Accordingly, the filing of a notice of pendency and its effectiveness as far as binding defendants to the outcome of the underlying action depends solely on an examination of that underlying action. If the underlying action affecting real property is no longer pending, the notice of pendency becomes ineffective. (Schoepp v State of New York, 69 AD2d 917.)
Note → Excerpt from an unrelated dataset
Learned estimates of DFT results for possibly hypothetical materials (not first-principles results):

[ML-HSE06] BaGaAlGeN4 (I-4, no. 82): predicted electronic band gap = 3.55 eV
[ML-r2SCAN] Zr3TiGe4 (P63/mmc), (0001) surface: electron work function = 3.54 eV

In this action, Maria Caiati conveyed the real property to Mesto on July 15, 1980 and the notice of pendency and complaint alleging the fraudulent transfer were filed on August 26, 1980. However, on May 9, 1981, the real property was reconveyed by Mesto to Maria Caiati. Accordingly, the very relief requested by the plaintiffs in their underlying action based on a fraudulent conveyance was achieved by this voluntary reconveyance. Since the purpose of the notice of pendency is only to provide notice of the action affecting real property, the reconveyance to Caiati satisfied the purpose for which the action was brought and made the notice of pendency ineffective. The fact that the complaint for the sum of money only was attached as an exhibit to the complaint for the fraudulent conveyance is of no consequence since a notice of pendency can only be filed in an action affecting real property only. (CPLR 6501.)

*341The plaintiffs further allege that even if the notice of pendency is invalid, the conveyance from Caiati to DiBenedetto and Nigro on January 21, 1982 was wholly without any consideration and was intended to hinder and defraud the plaintiffs. Defendants contend the conveyance was not fraudulent and was made for fair consideration.

Payment of an antecedent debt is fair consideration for the transfer of property. (Matter of International Ribbon Mills [Arjan Ribbons], 42 AD2d 354; Debtor and Creditor Law § 272.) Additionally, the burden of proof is on a creditor seeking to set aside a conveyance as fraudulent to establish that the conveyance was made without fair consideration. (Gelbard v Esses, 96 AD2d 573.) Furthermore, what is fair consideration for a conveyance must be determined on facts of each particular case in which it is claimed that a conveyance was fraudulent. (Gelbard v Esses, supra.)

In this case, defendants, DiBenedetto and Nigro made loans in the sum of $41,859 secured by mortgages and unsecured loans in the sum of $12,580 to Maria Caiati. Also, DiBenedetto paid utility bills in the sum of $758.90; real estate taxes in the sum of $2,874.35, and made repairs that improved the property.

Accordingly, the court finds that fair consideration was paid when the real property was conveyed by Caiati to DiBenedetto and Nigro.

Therefore, plaintiffs’ complaint is dismissed.